NRI Legal Services — Gulf Countries
Power of Attorney for NRIs in the Gulf — India
A guide for NRIs in the UAE, Saudi Arabia, Qatar, Kuwait, Oman and Bahrain on executing and authenticating a Power of Attorney (PoA) for use in India — MOFA attestation, Indian Consulate authentication, and adjudication in Kerala.
UAE | Saudi Arabia | Qatar | Kuwait | Oman | Bahrain
Quick Summary
The Gulf Cooperation Council countries — UAE, Saudi Arabia, Qatar, Kuwait, Oman, and Bahrain — are not signatories to the Hague Apostille Convention. A Power of Attorney (PoA) executed in any of these countries for use in India cannot be apostilled. Instead, it must go through a two-stage process: attestation by the local Ministry of Foreign Affairs (MOFA) of the Gulf country, followed by attestation by the Indian Embassy or Consulate in that country.
After the attested document arrives in India, it must be adjudicated at the Sub-Registrar's office in Kerala under Section 18 of the Registration Act, 1908 before it can be used for property transactions, court proceedings, or any formal legal purpose. A PoA that has only been notarised — without MOFA and Indian Consulate attestation — will be rejected by the Sub-Registrar in Kerala.
________
== Task objective ==
Please answer these from the guide above on Powers of Attorney for NRIs in the Gulf:
(a) NRIs in which six countries is it meant for?
(b) According to the guide, which two attestations must a PoA go through, in order?
(c) What does it say the Sub-Registrar in Kerala will do with a PoA that has only been notarised?

== Source material ==
________
Calculated properties

According to RPBE-D3//r2SCAN+rVV10, SiH3(NEt2) adsorbed on hydroxylated α-Al2O3(0001), with 15.3 bridging OH per nm² (molecularly adsorbed at 0.73 per nm²) (remark: not checked against measurements) has a ΔE_ads (negative means binding) of -0.75 eV. At the RPBE-D3//r2SCAN+rVV10 level, SiH3(NEt2) adsorbed on fluorinated monoclinic HfO2(-111), with 18.3 F per nm² (molecularly adsorbed at 0.76 per nm²) (remark: not checked against measurements; the surface is metastable, as it has a lower form; a bond of the surface opens) shows a ΔE_ads (negative means binding) of -0.67 eV. At the RPBE-D3//r2SCAN+rVV10 level, atomic H adsorbed on amorphous SiO2 with 4.1 F per nm² (adsorbate surface density 0.69 × 10¹⁸ m⁻²) (remark: not checked against measurements; distant slab atoms move, so it may depend on the cell's size; one small patch, and a learned potential made the glass; the surface is metastable, as it has a lower form; a bond of the surface opens) shows a ΔE_ads (negative means binding) of -0.58 eV and an E_ads (vs. ½ H2) of 1.71 eV. At the RPA@PBEsol//r2SCAN+rVV10 level, InMe3 adsorbed on bare Si(100), with buckled dimers (p(2×2)) (molecularly adsorbed at 0.85 per nm²) (remark: not checked against measurements; at best metastable, as a reacted form is lower in r2SCAN+rVV10) shows a ΔE_ads (negative means binding) of -0.50 eV. At the rev-vdW-DF2 level, tBuOH adsorbed on bare W(110) (coverage 0.88 per nm², intact) (remark: the same calculation in r2SCAN+rVV10 missed its lab check) shows a ΔE_ads (negative means binding) of -1.02 eV. At the RPBE//rev-vdW-DF2 level, Mo((CH3)3CN)2(N(CH3)2)2 adsorbed on Mo(110) precovered with 4.6 NH per nm² (1.75 nm² surface supercell) (remark: the same calculation in rev-vdW-DF2 missed its lab check on clean surfaces) shows a binding energy to the surface (negative if bound) of 1.00 eV and a ΔΔE_ads vs. clean surface (positive = weaker binding) of 1.44 eV.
________
== Task solution ==
(a) The UAE, Saudi Arabia, Qatar, Kuwait, Oman and Bahrain.
(b) First, attestation by the local Ministry of Foreign Affairs (MOFA) of the Gulf country; then, attestation by the Indian Embassy or Consulate in that country.
(c) Reject it.